Captain Sir Ian Fraser

Will my hon. and gallant Friend say whether the number of prescribed channels through which these eggs may only be sold will be sufficient and sufficiently widespread for the little man to be able to get at them?

Major Lloyd George

Most certainly; we are anxious to get as many eggs as possible at the collection centres from the little man.

Mr. Mathers

Will it be made possible for the poultry which are still alive to be kept alive in order that eggs may be produced from them?

Major Lloyd George

I should hate to think that this organisation did anything to cause the decease of any more hens. This statement ought to relieve their minds of any anxiety.

Mr. Loftus

Will my hon. and gallant Friend see that in future such announcements as he has read out are given first to the House of Commons and not given out in driblets to the Press beforehand?

Major Lloyd George

I think that my hon. Friend is under a misapprehension. The announcements which, as he said, were given in driblets were announcements which it was vital to give out to the trade. In the first instance the scheme was announced to the House, but with a new scheme there is certain machinery that has to be put in order and it is necessary for the people in the trade to know what they have to do.

Mr. Davidson

Will the hon. and gallant Gentleman issue a statement now about the scheme in order to reassure the small man who has 12, 13 or 15 hens, because the language used in Parliament may not make it clear to these people?

Major Lloyd George

Of course I will, but the hon. Gentleman will appreciate that the reply which I gave to a Question will make it clear to the little man.

Mr.
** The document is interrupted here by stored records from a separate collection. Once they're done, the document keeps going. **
Formula  Space group  Case  Functional  Remark  Result
crystalline Ru3Mg/a-HfO2 gate stack, interfacial oxygen 4.5 nm⁻²  -  -  ML-r²SCAN  a learned potential made the glass; this method failed a lab check  effective work function (EWF) 4.43 eV
O6 Pd1 Se2  P21/c  (010) face, from the bulk band edges  ML-r²SCAN  -  VBM depth below vacuum 9.09 eV
Ba1 O4 Sn3  Cm  -  ML-DD-r2SCANH with spin-orbit coupling  -  estimated energy gap 2.69 eV
Al4 Tb1  Imma  (101) face  ML-r²SCAN  -  WF 4.15 eV
Cu(111) on TiO2(101) (rutile structure)  -  -  ML-r2SCAN+rVV10  this method failed a lab check  work of separation 1.00 J/m2
amorphous S-Te-As-Si (15 at.% Te, 13 at.% As and 9 at.% Si, balance S)  -  -  an ML model of a learned potential  -  density (d) 2.93 g/cm3
Ac1 Hf1 K1 O4  I4mm  -  ML-r²SCAN  -  electronic dielectric constant 3.84
ErNi2ScO5  P21/c  (30-2) surface, from the bulk band edges  ML-r²SCAN  4f levels left out  VBM depth below vacuum 5.50 eV
Na1 P1 S2 Y2  P-3m1  antisite P on the Na sublattice  ML-HSE06  further charges may be stable  acceptor ionization energy (-/0) 1.40 eV
AgMg(110) on LiF(110) (rock salt structure)  -  -  ML-r2SCAN+rVV10  this method failed a lab check  work of separation 0.57 J/m2
interface between a-Nb0.6Zr0.4O2.3 and 4H-SiC  -  -  ML-r2SCAN with hybrid band edges  a learned potential made the glass; this method failed a lab check  conduction-edge offset (Nb0.6Zr0.4O2.3 relative to 4H-SiC) -0.15 eV
Au1 Fr1 Ge1 S3  C2/m  -  ML-r2SCAN+rVV10  -  effective mass of electrons 0.57 m_e
Sc2NbCr3S9  P-3  -  ML-r2SCAN+rVV10  -  bulk modulus K 78 GPa
B2 Sn2 Te6  Pc  -  ML-r2SCAN and r2SCAN+rVV10  -  ε(0) 21.4
lead metatantalate (PbTa2O6)  Pm  -  ML-r²SCAN  -  estimated energy gap 3.23 eV
LiCu2TaS4  P-42m  -  ML-r2SCAN+rVV10  without LO-TO splitting  highest Γ-point phonon frequency 446 cm^-1
Al1 Mg3 Sn4 Sr2  P-4m2  -  ML-r²SCAN  -  bulk modulus K 43.2 GPa
Ga4HfO8  C2/m  Ga on Hf's site  ML-DD-RSH-CAM  further charges may be stable  acceptor ionization energy (-/0) 2.33 eV
Ag2 Be1 Ge1 S4  P63  H interstitial defect, in the growth that favours it most  ML-r2SCAN with HSE06 band edges  further charges may be stable  formation energy (EF = Eg/2) 1.60 eV
CaSnO3  P21  (100) surface, from the bulk band edges  ML-r²SCAN  -  VBM depth below vacuum 6.65 eV
Cs2 Ge1 Te4 Zn1  Cc  -  ML-r2SCAN+rVV10  -  bulk modulus K 15.8 GPa
Pd impurity in Co at T = 750 K  -  -  ML-r²SCAN  -  free energy of grain boundary segregation -0.31 eV
Ag12 Ga5 Mn7 S24  P1  -  ML-HSE06  -  estimated energy gap 0.00 eV
As1 Nb1 O6 Sr1  P312  -  ML-r²SCAN  -  effective mass of electrons 0.77 m_e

De la Bère

Has there not been too much unfinished thought about this scheme?

Captain Cunningham-Reid

In order properly to supervise what happens to the egg as soon as the hen has laid it, does it not mean that very soon we shall have as many inspectors as eggs?

Major Lloyd George

I can assure my hon. and gallant Friend that the laying of the egg is not the most difficult part of this problem.

65. Sir John Mellor

asked the Parliamentary Secretary to the Ministry of Food why it was necessary for the Ministry to announce, through the British Broadcasting Corporation, on 14th June, that the scheme for the distribution of eggs had not been abandoned; and whether the Minister is prepared to revise the scheme in the light of subsequent criticism?

Major Lloyd George

The broadcast announcement was necessitated by the appearance in certain papers of an entirely unauthorised statement that the scheme had been cancelled. This statement appeared on the last day upon which consumers were asked to register with retailers. The purpose of the broadcast was to inform the public that registration was still necessary.

Sir J. Mellor

Were the representatives of the producers and distributors consulted before the scheme was published?